The historical and religious significance of a tiny, ancient wall carving that might be bulldozed to make way for 2,500 homes has prompted growing debate between local American Indian groups and Irvine Co.
The carving looks like little more than a doodle, according to archeologists who have seen it--a wavy line about 4 inches long with a circle at one end. It was cut into the wall of a shallow cave by a Native American almost 2,000 years ago on what is now Irvine Co. land near the Turtle Rock community in Irvine.
Company officials and archeologists have invited local tribal representatives to view it and submit ideas for its fate. But they say there are far larger, more significant finds that will be preserved in the area.
Local Native American groups, however, say the site and others like it are sacred grounds that all should be left intact.
"The Turtle Rock area is considered one of the more sacred areas, and I would imagine these sites could be tied to some of our major villages," said Dameon Shilo, chairman of the Juaneno Band of Mission Indians.
The hollow with the carving is one of nine containing Indian artifacts that dot 1,600 rugged acres in Irvine at the foot of the San Joaquin Hills. Seven will be preserved on about 1,000 open acres bordered roughly by the San Joaquin Hills toll road, Shady Canyon Road and Bonita Canyon Drive.
The remaining two, which sit on opposite sides of an unnamed creek, are in the middle of an area where Irvine Co. has approval to build the homes.
One of the sites is definitely destined for demolition. Numerous archeologists agree that the crushed shells and chipped stone inside tell little about the Native Americans who used it. The site has been documented, as required by law, and archeologists will monitor demolition in case other artifacts hidden deeper in the soil are turned up. If so, any significant artifacts will be removed.
The other cave contains the wall carving that some consider a valuable archeological find.
Although such cave drawings or carvings exist throughout Southern California, the debate over this one centers on whether every fragment can or should be preserved to maintain historic and cultural links.

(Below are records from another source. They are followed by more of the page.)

DFT results

monoclinic CuAl in #12, Cu-on-Al antisite, Al site, Wyckoff position 4i, nearest neighbor Cu at 2.43 Å, β = 125° by PBEsol + defect scattering theory (remark: not checked against measurements) → average residual resistivity per at.% over crystal directions, dilute limit 2.88 μΩ cm per at.%
Hf0.5Zr0.5O2 (polar orthorhombic Pca2₁) doped with Sc on 12.5% of the cation sublattice and charge-balanced by vacancies on 3.12% of O sites, fully relaxed, one Hf14Zr14Sc4O62 special quasirandom structure (SQS), single-domain, x_1 along the long axis and x_3 along P, with P referenced to fluorite by LDA (remark: not checked against measurements; the polar phase is strongly distorted) → elastic stiffness coefficient c11 (Voigt notation) 360 GPa, elastic stiffness coefficient c22 (Voigt notation) 420 GPa, elastic stiffness coefficient c33 (Voigt notation) 423 GPa, elastic stiffness coefficient c23 (Voigt notation) 144 GPa, elastic stiffness coefficient c13 (Voigt notation) 119 GPa, elastic stiffness coefficient c12 (Voigt notation) 149 GPa
a-Al2O3/SnO(001), mean line of the regular Al atoms inside the amorphous Al2O3 in a stack by r2SCAN ΔSCF on HSE06+D3(BJ) geometries (remark: one small model of the interface) → Al 2p BE referenced to the SnO VBM (calibrated to a single experimental peak) 75.36 eV
amorphous indium gallium zinc oxide with an atomic ratio of In:Ga:Zn = 2:1:2, O atom (bonded to 1 In, 1 Ga and 1 Zn at 1.82 to 2.19 Å), non-defective cell, melt-quench realization 1 by LAK on r2SCAN geometries (remark: such values missed their lab check; a learned potential made the glass) → oxygen-17 quadrupolar coupling C_Q -3.36 MHz
a-Al2O3 between two W(110) contacts (6.2 extra O/nm²), O atom (bonded to 1 Al at 1.74 Å and 3 W at 2.03 to 2.41 Å; 1.2 Å outside the electrode's outer plane) in a stack by PBEsol ΔSCF on r2SCAN geometries (remark: atoms' shifts narrowly missed their lab check; one small model of the interface; the stack has a lower, rebuilt form; the oxide's binding energies are probably too high) → O 1s core-level binding energy referenced to E_F and calibrated against one experimental peak 531.64 eV
amorphous Al2O3 with 7.2 F atoms/nm², C atom (bonded to H and 2 C; one of 5 alike) of intact adsorbed aniline, surface coverage 0.90 nm⁻² by HSE06 ΔSCF on r2SCAN+rVV10 geometries (remark: its lab check passed, but had no case like this; one small patch, and a learned potential made the glass; the surface is metastable, as it has a lower form; a bond of the surface opens) → BE(C 1s) relative to E_vac of the surface prior to adsorption (single-line experimental calibration) 290.96 eV
a free-standing (101) film of 8 cation layers cut from polar orthorhombic (Pca21) ZrO2, polar axis c, with 1 × (NH2⁻ added on the positive face and H⁺ added on the negative face) per 37 Å² cell by r2SCAN+rVV10 (remark: not checked against measurements) → Δd_1,2/d_bulk (cation layers counted from the positive-polarization face) -9.0 %, Δd_2,3/d_bulk (cation layers counted from the positive-polarization face) 1.9 %, Δd_3,4/d_bulk (cation layers counted from the positive-polarization face) 0.2 %, Δd_4,5/d_bulk (cation layers counted from the positive-polarization face) 0.3 %, Δd_5,6/d_bulk (cation layers counted from the positive-polarization face) -1.7 %, Δd_6,7/d_bulk (cation layers counted from the positive-polarization face) 5.2 %
gaseous WO2(NH2)2, name: diamidodioxotungsten by binary-encounter-Bethe (BEB) theory on Hartree-Fock orbitals with an ωB97M-V threshold (remark: not checked against measurements; Hartree-Fock's electronic state may differ from DFT's) → maximum total EI cross section 11.2 Å², E(σ_max) for electron-impact ionization 90 eV
Si(111) surface whose outermost atoms are each bonded to one terminal H, ordered monolayer of the alkene C20H40 (Si-H* + R-CH=CH2 → Si-CH2CH2R*, R = octadecyl), Γ = 3.91 molecules nm⁻², 2/cell by rev-vdW-DF2 → number of gauche defects in the tails 0 per cell, ⟨N_bonds⟩ (molecule–surface) 1 per molecule, mean molecule–substrate carbon–silicon bond distance 1.92 Å
monoclinic InGaZnO4 in #10, O–W defect pair (O_{i}–W_{In}), cations ordered, energetically most favourable configuration at each charge by HSE06 (remark: not checked against measurements) → hydrostatic strain-induced shift in formation energy for charge state q = +3 at ΔV/V = -1.5%, with E_F at the valence band maximum 259 meV, hydrostatic strain-induced shift in formation energy for charge state q = +3 at ΔV/V = +1.5%, with E_F at the valence band maximum -264 meV, strain-induced shift in formation energy under -2% in-plane biaxial strain on (001), q = +3, E_F = E_VBM -477 meV, strain-induced shift in formation energy under +2% in-plane biaxial strain on (001), q = +3, E_F = E_VBM 437 meV, ΔE_f (q = +3, E_F = E_VBM) at -1% strain under uniaxial stress along [100] -2 meV, ΔE_f (q = +3, E_F = E_VBM) at +1% strain under uniaxial stress along [100] 3 meV
additional Al atom in BPSG containing three B and two P atoms for every 14 Si atoms, charge 0 e, most stable site in each amorphous cell, cell-averaged by r2SCAN (remark: the glass is a bond-switching model) → Bader charge on the Al atom 2.59 e, total magnetization 1 μ_B
monoclinic HfO2 in #14, In-on-Hf substitution, charge 0, spin 1/2, about C1 symmetry, nucleus: In with 7 O at 2.09 to 2.49 Å, part of the defect, 2.49 Å from the atom with the most spin by DD-PBE0 on HSE06 geometries (remark: a lower, rearranged state exists; the isotropic part lacks core polarization) → indium-115 isotropic HFC constant -126 MHz, anisotropic ¹¹⁵In hyperfine interaction constant b (A∥ = a + 2b) 2.81 MHz
cyclo[C(CH(CH3)2)CH(O)CHC(CH3)CHCH]/Ru(0001) adsorption system by rev-vdW-DF2 (remark: this method missed its lab check) → formation energy referenced to gas-phase CH4, H2O and H2 6.67 eV
the gas-phase dissociative electron attachment e⁻ + CrO2H(OiPr) → CrO2H + OiPr⁻ by B2GP-PLYP-D3(BJ)//ωB97X-D3(BJ) (remark: not checked against measurements; the double hybrid and the other functionals disagree; spin-contaminated) → reaction threshold energy from thermochemistry at 0 K 4.53 eV
gas-phase ion-pair formation e⁻ + SnCl2(OEt) → SnCl(OEt)⁺ + Cl⁻ + e⁻ by PBE0-D3(BJ)//ωB97X-D3(BJ) (remark: not checked against measurements) → reaction threshold energy from thermochemistry at 0 K 7.41 eV
[Bi(NH3)5(H2O)2]3+ cation in aqueous media, distorted pentagonal bipyramidal, singlet by B3LYP-D4/C-PCM with no outer waters → highest harmonic vibrational frequency 3841 cm^-1
a Si dangling bond (backed by two Si and one O) with added F near the interface of SiO2 on Si(001), 1.3 Å into the Si from interface 1 by HISS (remark: one site in one model; the site was built around H, so may be tight; a lower structure may be missing; not checked against measurements) → E_b(F) at constant q = 0 (vs. free F atom, E_b > 0 means bound) 6.32 eV, E_b vs. free F atom (E_F = E_V of Si, positive if bound) 5.92 eV, binding energy relative to an isolated F atom with the Fermi level at Si midgap (positive = bound) 6.32 eV, fluorine binding energy referenced to the free atom for a Fermi level at the silicon conduction band edge (positive when bound) 6.32 eV
the reaction Al(MeCp)(CH3)* → Al(CH3)* + (MeCp)* on Al/Sc-terminated Al3Sc(111) by optB88-vdW//rev-vdW-DF2 (remark: the same calculation in rev-vdW-DF2 missed its lab check; the saddle has no imaginary mode on a rigid slab) → activation barrier relative to the adsorbed reactant 0.13 eV
hydroxylated (0001) surface of wurtzite ZnO with 5.6 bridging OH groups per nm², surface Zn atom (bonded to 3 O, and to O of the adsorbate; 1.4 Å below the adsorbate-free surface's top heavy atom) beside the adsorbed product of the step O-H* + MoO2Cl2 → O-MoO2Cl* + HCl, surface coverage 0.92 nm⁻² by r2SCAN on r2SCAN+rVV10 geometries (remark: the slab has an unscreened polarization field; the product may have lower forms) → ground-state partial charge on Zn from Bader analysis 1.29 e, q_Bader(Zn) with the core hole (hole charge included) 1.87 e
Hf0.5Zr0.5O2 (polar orthorhombic Pca2₁) doped with Gd on 6.25% of the cation sublattice and charge-balanced by vacancies on 1.56% of O sites, biaxially strained (+2%) (111) film, single Hf15Zr15Gd2O63 SQS, coherent polarization reversal, O-crossing path through Pbcm (cation planes traversed) by LDA (remark: the same calculation in r2SCAN+rVV10 missed its lab check; real films switch at far lower fields) → homogeneous-switching coercive field from the path's steepest slope, forward 19.8 MV/cm, intrinsic switching field from the maximum slope of the energy path, backward 18.3 MV/cm
gaseous Se(vinyl)2, name: divinylselenium by CCSD(T)//ωB97X-D3(BJ) (remark: not checked against measurements) → vertical IP 8.24 eV, adiabatic ionization potential 7.99 eV
clean TiN(100), reaction W(CO)6 → W(CO)5* + CO*, 1.16 nm² supercell by r2SCAN+rVV10 (remark: not checked against measurements) → E(adsorbed products) − E(separated reactants) -1.76 eV
gas-phase dissociative ionization e⁻ + GaH3(NCMe) → GaH2(NCMe)⁺ + H + 2 e⁻, NCMe: acetonitrile by B2GP-PLYP-D3(BJ)//ωB97X-D3(BJ) (remark: not checked against measurements) → reaction threshold energy from thermochemistry at 0 K 8.70 eV
gas-phase reaction Ge(OMe)2 → GeH(OMe) + HCHO by r2SCAN-D4//PBE0-D3(BJ) (remark: not checked against measurements; the saddle lies below the separated products) → one-step enthalpic barrier at 298 K 167.6 kJ/mol
bare W(110) versus amorphous Si3N4 with 4.3 NH2 and 4.3 NH per nm², initial uptake of dichlorobis(cyclopentadienyl)hafnium after the inhibitor aniline (100 Pa; a layer with a one-molecule gap in each cell wherever it stays), precursor at 10 Pa by transition-state theory on optB88-vdW//r2SCAN+rVV10 (no better than guessing on published processes) (remark: r2SCAN+rVV10 missed its lab check on sticking probabilities; first steps on ideal surfaces, not a film's selectivity; one patch of a glass that a learned potential made; the reference surface relaxed to a lower form; the slab has a lower form; this approach missed its lab check on selectivity; uptake on W(110) may be too high) → log10 of the uptake selectivity for W(110) over Si3N4 (ratio of rates) at 150 °C 6.0
beta-Si3N4 in #176, Mg–C defect pair (Mg_{Si}–C_{Si}), charge 0, C1 symmetry, local vibrational mode: the highest of 4 found about its light atoms, mainly a stretch of N-C by r2SCAN (remark: further local modes may be missing) → proportion of the vibrational mode's kinetic energy localised on the carbon of the defect 0.59, squared amplitude of the normalised mass-weighted eigenvector on one N atom at a distance of 1.32 Å from the defect C 0.36, angle between the c axis and the displacement of the defect C atom 37 deg
Cl at the Σ3(111)[1-10] coherent twin boundary in fcc Ir, dopant on Ir site, 5.21 dopant atoms/nm² by r2SCAN (remark: the solute changed the boundary's structure) → closest Cl-Ir approach 2.26 Å, Bader charge q_B of the Cl impurity -0.32 e, GB expansion along the plane normal, referenced to the clean GB 0.42 Å
the aqueous oxidation of the Si-H bond of Si(AsH2)(SiH3)(OH)-H (a cluster model of silicon with arsenic) by peracetic acid, 3 further explicit waters, etchant at 1 mol/L, one-step oxidation by LC-ωPBE-D3(BJ)/SMD//B3LYP-D4 (remark: this method missed its lab check) → Gibbs free energy of activation ΔG‡ at 25 °C for the greatest climb from the reactants or any previously reached minimum 131.5 kJ/mol, common logarithm of the transition-state theory (TST) rate per bond per second in 1 molar etchant at 25 °C -10.2
cubic AlN in #216, 1/6[11-2](111) slip, twinning GSFE path, glide set, starting from a crystal with an intrinsic stacking fault on the adjacent plane by r2SCAN (remark: not checked against measurements) → unstable stacking fault energy γ_usf relative to the perfect crystal, relaxed only along the fault normal 2213 mJ/m², u_max/u_slip on the γ-line, with relaxation only perpendicular to the slip plane 0.5, τ_max (relaxed only along the normal) 42.29 GPa, γ at the end point of the slip curve, zero at the perfect crystal, atoms relaxed only perpendicular to the slip plane -170 mJ/m²
splitting of Si(OSiH3)(OH)2–CH3 (a cluster mimicking low-k organosilica) at the Si–C bond by OH⁻ under aqueous conditions, 3 additional explicit water molecules, 1 M etchant, associative mechanism by ωB97M-V/SMD//B3LYP-D4 (remark: this method missed its lab check) → ΔG(separated reactants → reactant complex) at 25 °C -6.4 kJ/mol, G(TS1) − G(separated reactants) for Si–O bond formation with H transfer at 25 °C 52.7 kJ/mol, ΔG_IM relative to the sum of the isolated reactants (adduct intermediate, T = 25 °C) 26.4 kJ/mol, G_rel(TS2) at 25 °C (Si–C bond rupture and H transfer, separated reactants = 0) 119.1 kJ/mol, relative Gibbs energy of the post-reaction complex (25 °C, separated reactants as zero) -101.4 kJ/mol
an isolated pair of neutral Li and Sc atoms, lowest electronic state found, relative to the separate atoms by scalar-relativistic PBE0 (remark: not checked against measurements) → interatomic potential energy U(r) at r = 0.7 Å 75.58 eV, interatomic potential energy U(r) at r = 0.8 Å 49.86 eV, interatomic potential energy U(r) at r = 0.9 Å 32.56 eV, interatomic potential energy U(r) at r = 1 Å 21.11 eV, interatomic potential energy U(r) at r = 1.1 Å 13.73 eV, interatomic potential energy U(r) at r = 1.2 Å 9.062 eV
isolated system of one neutral argon atom and one neutral rhodium atom, lowest-energy spin-unrestricted solution found by scalar-relativistic Hartree-Fock (remark: unlike r2SCAN's) → net number of unpaired electrons at 0.25 Å 1, net number of unpaired electrons at 0.35 Å 1, net number of unpaired electrons at 2 Å 3, net number of unpaired electrons at 2.2 Å 3, net number of unpaired electrons at 2.4 Å 3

The floor of the cave containing the small etching is thick with midden--a dark, greasy soil mixed with shells, plant material and chipped stone. Archeologists say the midden shows that tribes probably ate meals there, perhaps as long as 1,700 years ago. The chipped stone suggests that tribal members also fashioned their arrowheads in the rock shelter.
Like other etchings found in caves around the county, archeologists say, it holds clues to ancient civilizations that roamed the area, some dating back 3,000 years.
The language of the walls--the carvings and drawings--is unknown, and experts say they can only guess at the meaning. Some could have served as navigational tools; some could have religious or ceremonial connotations. But some experts say there is still information that can be gleaned from them.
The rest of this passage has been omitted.